Probably a straight forward answer, but I'm too bleary eyed to see it.
Have a simple query that is pulling the top 100 rows based on a char column.
- The column has an index on the where column.
- Returning all the columns (*)
- There are ~100 millions rows
- Statistics have been updated
The optimizer thinks a table scan is more efficient than running an index scan.
Sample Table:
CREATE TABLE [dbo].[tst](
[Mon] [char](6) NULL,
COL1 [varchar](50) NULL,
COL2 [varchar](50) NULL,
COL3 [varchar](50) NULL,
COL4 [varchar](50) NULL,
COL5 [varchar](50) NULL
)
Sample Query:
select
top 100 *
from
<table>
where
mon = '201509'
This will take > 30 seconds to return since the optimizer chooses a table scan vs using the index seek. An index scan is < 1 sec.
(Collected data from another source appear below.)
Calculated properties

1. BaSeAsPO8 (space group Cm): HSE electron effective mass m* 0.82 m0
2. tetragonal BaPd$_{2}$InGe (space group P4/nmm): PET-OMAD-S (machine-learned potential) min. optical phonon freq. at Γ (imag. as negative) 32.29 cm^-1
3. (10$\bar{1}$1) rhombohedral Cu$_{7}$In$_{6}$ surface (space group R$\bar{3}$m), 13.3 Å slab: HSE theoretical band gap E$_{g}$ 0.00 eV
4. (010) orthorhombic BeZnTe$_{2}$ surface (space group Pna2$_{1}$), 4.1 Å slab: HSE12 theoretical smallest direct gap 3.806 eV
5. tetragonal Ta$_{2}$NbCo$_{2}$Cu (space group I4/mmm): HSE12s (remark: doubtful: it includes the strain energy of another functional's geometry) ΔH$_{mix}$ relative to Ta$_{3}$Co$_{2}$Cu (P4/mmm) and Nb$_{3}$Co$_{2}$Cu (P4/mmm) -15.04 meV per atom
6. monoclinic TaWMo$_{3}$ (space group Cm): PET-OMAD-S (machine-learned potential) G$_{H}$ 91.03 GPa, Hill Young's modulus E$_{H}$ 243.7 GPa, polycrystalline Poisson's ratio ν (Hill average) 0.338, longitudinal acoustic velocity (polycrystalline average) 5.215 km s⁻¹, polycrystalline shear wave velocity 2.577 km s⁻¹, elastic Debye temperature θ$_{D}$ 343.1 K
7. (010) orthorhombic Au$_{2}$CuSn$_{3}$ surface (space group Cmcm), 11.2 Å slab: PET-OMAD-S (machine-learned potential) surface formation energy 0.68 J m-2
8. tetragonal Ni$_{8}$Al (space group I4/mmm): EAM (force field) c$_{44}$ 126.2 GPa, polycrystalline Poisson's ratio ν (Hill average) 0.313, longitudinal acoustic velocity (polycrystalline average) 5.759 km s⁻¹, polycrystalline shear wave velocity 3.005 km s⁻¹, elastic Debye temperature θ$_{D}$ 450.8 K
9. tetragonal Ba$_{12}$AlZn$_{2}$ (space group I4/m): r²SCAN crystallographic density D$_{x}$ 3.873 g/cm³, mean nearest-neighbour distance 3.512 angstrom, a 11.02 angstrom, c 12.74 angstrom, avg. distance from Al to its 8 NNs 3.519 angstrom, avg. distance from Zn to its 8 NNs 3.511 angstrom
10. orthorhombic HfCoSi (space group Pnma): DFT-LDA density of states within about 0.4 eV of the Fermi energy 0.690 states/eV per atom
11. (001) tetragonal MgHfSb surface (space group P4/nmm), 14.7 Å slab: GGA-PBEsol workfunction 3.80 eV
12. NaBe4As3 (space group R-3m), neutral O interstitial, 32-atom cell: HSE theoretical largest gap near E$_{F}$ 1.291 eV, theoretical energy of the lowest unoccupied state relative to the highest occupied state 1.291 eV
13. Mg3PtAu2 (space group P4/mmm), (101) surface, 9.1 Å film: BEEF-vdW density of states within about 0.2 eV of the Fermi energy 0.358 states/eV per atom
14. trigonal ZrSn$_{2}$Se$_{6}$ (space group P$\bar{3}$m1), neutral Se self-interstitial, 36-atom supercell, elemental reference states: HSE06+D3(BJ) (remark: doubtful: it includes the strain energy of another functional's geometry) ΔE$_{f}$ 1.35 eV
15. tetragonal CuHg$_{2}$AlSe$_{4}$ (space group I$\bar{4}$): r²SCAN a 5.918 angstrom, c 11.54 angstrom, crystallographic density D$_{x}$ 6.634 g/cm³, mean nearest-neighbour distance 2.478 angstrom, avg. distance from Hg to its 4 NNs 2.690 angstrom
16. TaMnCo2 (space group Fm-3m): r²SCAN a 5.949 angstrom
17. Ti3InO (space group Cmcm), neutral O vacancy, 30-atom cell: r²SCAN mean outward relaxation of the nearest neighbours around the defect -0.014 angstrom, maximum displacement of a host atom from its unrelaxed position 0.048 angstrom
18. TaMnNi3Rh3 (space group Amm2): r²SCAN heat of formation -0.36 eV/atom
19. tetragonal ScPt$_{6}$Al (space group P4/mmm), Ga substitutional on Pt (next to 4 Al and 8 Pt), 1 out of 24: HSE density of states within about 0.4 eV of the Fermi energy 0.352 states/eV per atom
20. (100) orthorhombic CuGe$_{2}$P$_{3}$ surface (space group Imm2), 7.6 Å slab: HSE theoretical band gap E$_{g}$ 0.41 eV; vs experiment: bulk CuGe2P3 (phase not stated): band gap 0.9 eV (298 K)
21. (110) tetragonal MnFe$_{3}$PtNi$_{3}$ surface (space group P4mm), 3.7 Å slab: GGA-PBEsol workfunction 4.81 eV
22. monoclinic Cu$_{4}$Ag$_{2}$Al$_{9}$ (space group C2): r²SCAN crystallographic density D$_{x}$ 5.391 g/cm³, mean nearest-neighbour distance 2.594 angstrom, a 4.765 angstrom, b-axis lattice constant 13.46 angstrom, c 6.859 angstrom, β angle of the conventional unit cell 93.28 deg
23. monoclinic Sr$_{2}$IrCdIn (space group Cm): GGA-PBEsol heat of formation -0.29 eV/atom
24. orthorhombic Cd$_{2}$HgZnTe$_{4}$ (space group Amm2), Cu substitutional on Zn, 1 out of 4: rMS-RPBEl theoretical largest gap near E$_{F}$ 0.381 eV, theoretical energy of the lowest unoccupied state relative to the highest occupied state 0.000 eV
25. tetragonal nickelous oxide (space group P4$_{2}$/mmc): r2SCAN+rVV10 cell volume per atom 9.6 Å3/atom; vs experiment: NiO (Fm-3m): volume 9.12 Å³/atom (diffraction)
26. BaAu11Zn (space group C2/m): BLYP density of states within about 0.4 eV of the Fermi energy 0.278 states/eV per atom
27. tetragonal Sc$_{2}$FeAg (space group P4/mmm): r²SCAN a 3.143 angstrom, c 7.046 angstrom
28. tetragonal NiCu$_{8}$ (space group I4/mmm): r2SCAN+rVV10 heat of formation 0.01 eV/atom
29. LaAu$_{2}$, (110)-oriented slab, roughly 8 Å in thickness, outermost Au sites occupied by Pt: HSE workfunction 3.46 eV
30. (100) tetragonal germanium surface (space group P4$_{3}$2$_{1}$2), 11.9 Å layer with hydrogen surface passivation: optB88-vdW (remark: doubtful: it includes the strain energy of another functional's geometry) surface formation energy with respect to the bulk and H$_{2}$ molecules 0.451 J m-2
31. trigonal Mg$_{3}$Ag$_{2}$Ga$_{4}$Al$_{2}$ (space group P$\bar{3}$m1): HSE density of states within about 0.4 eV of the Fermi energy 0.228 states/eV per atom
32. rhombohedral NbMo$_{6}$ (space group R$\bar{3}$), neutral Mo on the Nb site, supercell size: 35 atoms: HSE12 density of states within about 0.4 eV of the Fermi energy 0.397 states/eV per atom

Interestingly if a symbol is added in the where
e.g. '2015.09' or '2015 09'
It will use the index.
Searching straight '201509', it uses a table scan.
Add in a dot or space, it uses an index scan.
Can someone explain to me why the optimizer is choosing a table scan vs using the index?
Edit: Thanks all for the excellent feedback and information. I didn't know about traceflag 9130 and from that I can see the estimated rows are a lot less than the actual rows which is likely why the optimizer is choosing the table scan vs the index.
Here is the Statistics Output:
Without index hint:
Table 'TestTable'. Scan count 1, logical reads 982046, physical reads 0, read-ahead reads 0, lob logical reads 0, lob physical reads 0, lob read-ahead reads 0.
SQL Server Execution Times:
CPU time = 17437 ms, elapsed time = 17792 ms.
With Index hint:
Table 'TestTable'. Scan count 1, logical reads 104, physical reads 0, read-ahead reads 0, lob logical reads 0, lob physical reads 0, lob read-ahead reads 0.
SQL Server Execution Times:
CPU time = 0 ms, elapsed time = 4 ms.
Best Answer
The optimizer is convinced that if it's going to have to go back to the disk for retrieving column data anyway, it might as well scan the table in the first place, since that'll be less work for it to do. It'll use the seek with the
CHAR( 7 )
scalar because the statistics for the index know it's not going to find anything, but if data needs to be returned, it has to consider both CPU and I/O weights.Specifying the hint, in both cases, does reduce the time required for the query to resolve, but the index seek + RID lookup actually results in a significant increase in the number of reads necessary ( my test indicated a 60% increase ). Obviously it's not a 1:1 trade off, since the time difference is about 6x, but regardless, the optimizer is choosing the scan instead.
If you can
INCLUDE
the columns you need in the index, you'll get the best of both worlds, eliminating the RID lookup and the additional reads.